The GMB trade union welcomes the new public procurement regulations that come into force today that mean that any level of public authority, be it local, central government or NHS can now reserve any contract to be executed by supported factories or business where at least 50% of the workers are disabled. The new rules on public sector and utilities contracts set out what public authorities can and can't do when they spend public money, and implement changes to the EU Public Procurement Directives agreed in 2004.

GMB is disappointed that the government and Scottish Executive have not gone further in promoting the social, ethical and environmental contracting within the regulations themselves, relegating these important developments to supplementary guidance. GMB believes this is a missed opportunity to boost social, employment and environmental considerations in developing a more sustainable approach to procurement, which it believes has wide support from the taxpaying public.

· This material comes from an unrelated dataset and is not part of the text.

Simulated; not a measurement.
{"property": "segregation of a dopant, solute or vacancy to a planar fault", "host": "Rh", "host_structure": "fcc", "fault": "coherent twin boundary on (1 1 1)", "guest": "Te on a site of Rh", "series": ["Guests on sites of Rh at the coherent twin boundary on (1 1 1) in fcc Rh"], "definition": "A segregation energy is that of the cell with the guest at a site, less that with it at the reference, 8.8 Å from the fault's middle. A negative one means that the fault binds the guest.", "method": "r²SCAN, with plane waves and PAW, in a fixed periodic cell of 192 sites, in which the faults lie 18 Å apart and the guest 9.3 Å from its images. The learned potential PET-MAD, which knows no charge, relaxed 15 starts, with the guest or its neighbours pushed off each site. r²SCAN relaxed every atom, from each ideal site, keeping each start's symmetry. The plane waves faded out smoothly about a cutoff of 450 eV, with Gaussian smearing of 0.2 eV, and energies are taken to zero width. It was relaxed on 4×4×1 k-points, and its energy is on 7×7×2. The DFT code's search for lower electronic states ran on each final structure, on the coarser mesh, and included magnetic ones. PBEsol and RPBE repeated the main sites as single points on r²SCAN's structures, at 360 and 360 eV. The structures were scaled by 0.995 for PBEsol and 1.014 for RPBE, which brings the pure host to that functional's own volume. There is no spin–orbit coupling, and no vibration or temperature. Neighbours are listed out to 3.28 Å, or to 1.22 times the nearest one's distance if that is more.", "known_errors": "No segregation energy has been checked directly. The changes that they imply in an intrinsic fault's energy missed their check against four measured alloys of Cu and Ag, with 5 to 10% of solute: all fell, as measured, but the median error was 75% (8 mJ/m²), and the three of Cu fell too far. Wider or longer cells, or denser k-meshes, moved the energies of ten substitutional solutes in nonmagnetic elemental metals by 0.005 eV (5%) on average, and at most by 0.02. Larger cells weren't tried in compounds. A search with three times the starts and no symmetry changed one of 13 cases drawn at random, none of them an interstitial, by over 0.01 eV. That was Ni in TiN, by 0.06, which can leave its site in several directions. A metal's expansion is an estimate, corrected by the finer mesh's stress and a guessed stiffness, and can differ by 0.05 Å from its relaxed structure's.", "segregation_energy_on_the_site_nearest_the_fault's_middle_eV": {"r2SCAN": -0.038, "PBEsol": -0.041, "RPBE": -0.041}, "agreement": "The methods agree on the sign. They span 0.003, or 8% of their mean size.", "lowest_site_near_the_fault": {"height_ang": -2.2, "segregation_energy_eV": {"r2SCAN": -0.05, "PBEsol": -0.05, "RPBE": -0.043}}, "sites": [{"height_ang": 0.0, "segregation_energy_eV": {"r2SCAN": -0.038, "PBEsol": -0.041, "RPBE": -0.041}, "r2SCAN": {"without_the_guest": {"stacking": "hexagonal", "neighbours_ang": "6 Rh at 2.688, 6 Rh at 2.693", "bader_charge_e": -0.01}, "neighbours_ang": "6 Rh at 2.725, 6 Rh at 2.737", "move_off_the_site_ang": 0.0, "bader_charge_e": 0.44, "segregation_on_the_coarser_mesh_eV": -0.044}}, {"height_ang": -2.2, "segregation_energy_eV": {"r2SCAN": -0.05, "PBEsol": -0.05, "RPBE": -0.043}, "r2SCAN": {"without_the_guest": {"stacking": "cubic", "neighbours_ang": "3 Rh at 2.682, 6 Rh at 2.688, 3 Rh at 2.693", "bader_charge_e": 0.01}, "neighbours_ang": "6 Rh at 2.722, 3 Rh at 2.732, 3 Rh at 2.744", "move_off_the_site_ang": 0.01, "bader_charge_e": 0.46, "segregation_on_the_coarser_mesh_eV": -0.08}}, {"height_ang": -4.39, "segregation_energy_eV": {"r2SCAN": 0.018}, "r2SCAN": {"without_the_guest": {"stacking": "cubic", "neighbours_ang": "3 Rh at 2.682, 9 Rh at 2.688", "bader_charge_e": 0.0}, "neighbours_ang": "6 Rh at 2.722, 3 Rh at 2.733, 3 Rh at 2.738", "move_off_the_site_ang": 0.0, "bader_charge_e": 0.45, "segregation_on_the_coarser_mesh_eV": 0.007}}, {"height_ang": -6.58, "segregation_energy_eV": {"r2SCAN": -0.001}, "r2SCAN": {"without_the_guest": {"stacking": "cubic", "neighbours_ang": "12 Rh at 2.688", "bader_charge_e": 0.0}, "neighbours_ang": "6 Rh at 2.722, 3 Rh at 2.737, 3 Rh at 2.743", "move_off_the_site_ang": 0.0, "bader_charge_e": 0.44, "segregation_on_the_coarser_mesh_eV": 0.003}}, {"height_ang": -8.78, "role": "the reference", "stands_at_eV": 0.0, "r2SCAN": {"without_the_guest": {"stacking": "cubic", "neighbours_ang": "12 Rh at 2.688", "bader_charge_e": 0.0}, "neighbours_ang": "6 Rh at 2.722, 6 Rh at 2.739", "move_off_the_site_ang": 0.0, "bader_charge_e": 0.44}}], "change_in_the_fault's_energy_for_each_percent_of_those_sites_mJ_per_m2": {"about": "It's an estimate for dilute guests spread at random, with no segregation. One part sums the energies on the 5 atomic planes of Rh nearest the fault, and is uncertain by about 0.6, from the reference alone. The other is from the fault's own stress, as each per cent changes the lattice by +0.149%, taken as alike along all axes.", "r2SCAN": -3.7, "its_parts": {"from_the_sites": -2.6, "from_the_lattice": -1.1}}, "relaxation_volume_at_the_reference_from_the_cell's_pressure_r2SCAN_ang3": 6.1, "clean_fault_r2SCAN": {"energy_mJ_per_m2": 118, "expansion_along_the_normal_ang": 0.0, "volume_for_each_site_ang3": 13.73}, "perfect_crystal_r2SCAN": {"space_group": "Fm-3m (225)", "unstrained_cell_to_which_the_indices_refer": {"a_ang": 3.801, "b_ang": 3.801, "c_ang": 3.801, "alpha": 90.0, "beta": 90.0, "gamma": 90.0}, "bulk_modulus_at_fixed_shape_and_sites_GPa": 281}, "structures_r2SCAN": {"about": "The atoms are those nearest the guest, in Å from it, with z along the fault's normal.", "cell_ang": [[8.063, -4.655, 0.0], [0.0, 9.311, 0.0], [0.0, 0.0, 35.118]], "at_a_height_of_0.0_ang": ["Te 0.000 0.000 0.000", "Rh 1.355 2.365 0.000", "Rh 2.725 -0.009 0.000", "Rh -1.371 -2.355 0.000", "Rh 1.371 -2.355 0.000", "Rh -2.725 -0.009 0.000", "Rh -1.355 2.365 0.000", "Rh -1.365 0.788 -2.238", "Rh -1.365 0.788 2.238", "Rh 0.000 -1.576 -2.238", "Rh 0.000 -1.576 2.238", "Rh 1.365 0.788 -2.238", "Rh 1.365 0.788 2.238", "Rh -2.692 -1.554 -2.215", "Rh -2.692 -1.554 2.215", "Rh 2.692 -1.554 -2.215", "Rh 2.692 -1.554 2.215", "Rh 0.000 3.108 -2.215", "Rh 0.000 3.108 2.215", "Rh 4.024 2.323 0.000", "Rh 0.000 -4.646 0.000", "Rh -4.024 2.323 0.000", "Rh -1.345 -0.776 -4.405", "Rh -1.345 -0.776 4.405", "Rh 0.000 1.553 -4.405", "Rh 0.000 1.553 4.405", "Rh 1.345 -0.776 -4.405", "Rh 1.345 -0.776 4.405", "Rh -2.694 3.107 -2.215", "Rh -2.694 3.107 2.215"], "at_the_reference": ["Te 0.000 0.000 0.000", "Rh 1.361 2.357 0.000", "Rh 2.722 0.000 0.000", "Rh -1.361 -2.357 0.000", "Rh 1.361 -2.357 0.000", "Rh -2.722 0.000 0.000", "Rh -1.361 2.357 0.000", "Rh 1.365 0.788 -2.241", "Rh -1.365 -0.788 2.241", "Rh 1.365 -0.788 2.241", "Rh 0.000 -1.576 -2.241", "Rh 0.000 1.576 2.241", "Rh -1.365 0.788 -2.241", "Rh 2.689 1.552 2.206", "Rh -2.689 -1.552 -2.206", "Rh 0.000 -3.105 2.206", "Rh 2.689 -1.552 -2.206", "Rh -2.689 1.552 2.206", "Rh 0.000 3.105 -2.206", "Rh 4.032 2.328 0.000", "Rh 0.000 4.655 0.000", "Rh 4.032 -2.328 0.000", "Rh 2.696 -3.107 2.206", "Rh 1.343 -3.888 -2.206", "Rh -1.343 3.888 2.206", "Rh -2.696 3.107 -2.206", "Rh 1.344 0.776 4.413", "Rh -1.344 -0.776 -4.413", "Rh 0.000 -1.552 4.413", "Rh 1.344 -0.776 -4.413"]}, "run_times": ["r²SCAN relaxation of the perfect crystal, in the DFT code (1 atoms): 13 s on 8 vCPUs (AMD EPYC).", "r²SCAN relaxation of a fault, with single points of it and of the perfect crystal, in the DFT code (16 atoms): 461 s on 16 vCPUs (AMD EPYC).", "a search of a guest's sites and forms on the learned potential PET-MAD (192 atoms): 59 s on 16 vCPUs (Intel Xeon).", "r²SCAN runs of the wide cell without a guest, in the DFT code, 2 runs (192 atoms): 298 to 958 s each on 16 vCPUs (AMD EPYC, Intel Xeon).", "a step, with no result as it ran out of memory, 5 runs: 3,372 to 5,163 s each on 16 vCPUs (Intel Xeon).", "r²SCAN relaxation and single point of a guest at one site, in the DFT code, 5 runs (192 atoms): 1,349 to 5,268 s each on 32 vCPUs (AMD EPYC, Intel Xeon).", "PBEsol search for the perfect crystal's volume, in the DFT code (1 atoms): 7 s on 8 vCPUs (AMD EPYC).", "PBEsol single points on r²SCAN's structures, in the DFT code, 3 runs (192 atoms): 728 to 1,828 s each on 16 vCPUs (Intel Xeon).", "RPBE search for the perfect crystal's volume, in the DFT code (1 atoms): 8 s on 8 vCPUs (AMD EPYC).", "RPBE single points on r²SCAN's structures, in the DFT code, 3 runs (192 atoms): 981 to 2,309 s each on 16 vCPUs (AMD EPYC, Intel Xeon)."]}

GMB acting general secretary Paul Kenny said: 'Public authorities across Europe spend around£1,000bn a year on public contracting, and that is a lot of spending power wherever you come from! Best value in public contracting is not the lowest price, and GMB believes that the taxpaying public is more concerned than ever about the labour standards and conditions, and the environmental considerations operating where public money is used to buy goods and services. Public authorities have a duty to consider this as far as possible in their contracting decisions, but we feel that the new laws do not encourage consideration of these vital issues in the body of the regulation itself, though they are clearly there in the European Directive texts.'

A key positive change in the rules warmly welcomed by GMB, having campaigned tirelessly for its inclusion, is the long awaited scope to reserve contracts for supported employment factories and businesses for disabled people.

GMB national secretary for supported employment, Phil Davies said: 'GMB has been the driving force at both European and National level in the campaign to create a level playing field for our many members in supported employment, and allow them a fair chance to win public contracts which are a vital source of quality work for a very highly skilled sector of the labour market. GMB now wants to see every public authority reserving contracts to help promote much needed quality employment opportunities not only securing freedom of choice and a future for disabled people already working in supported employment, but offering a new beginning for the too many disabled people who currently remain outside of the world of work.'


1: The Welsh Assembly has implemented the rules with the UK government, whilst the Scottish Parliament opted for separate implementation.

GMB has been closely involved at both European and National level of the revision process, calling for full force to be given to social, employment, ethical and environmental considerations in the contracting process. GMB believes that the revised EU rules widened the possibilities for considering these crucial issues, and went beyond mere clarification of the scope to consider these dimensions, as the government and Scottish Executive maintain.

2: The Welsh Assembly has implemented the rules with the UK Government, whilst the Scottish Parliament opted for separate implementation.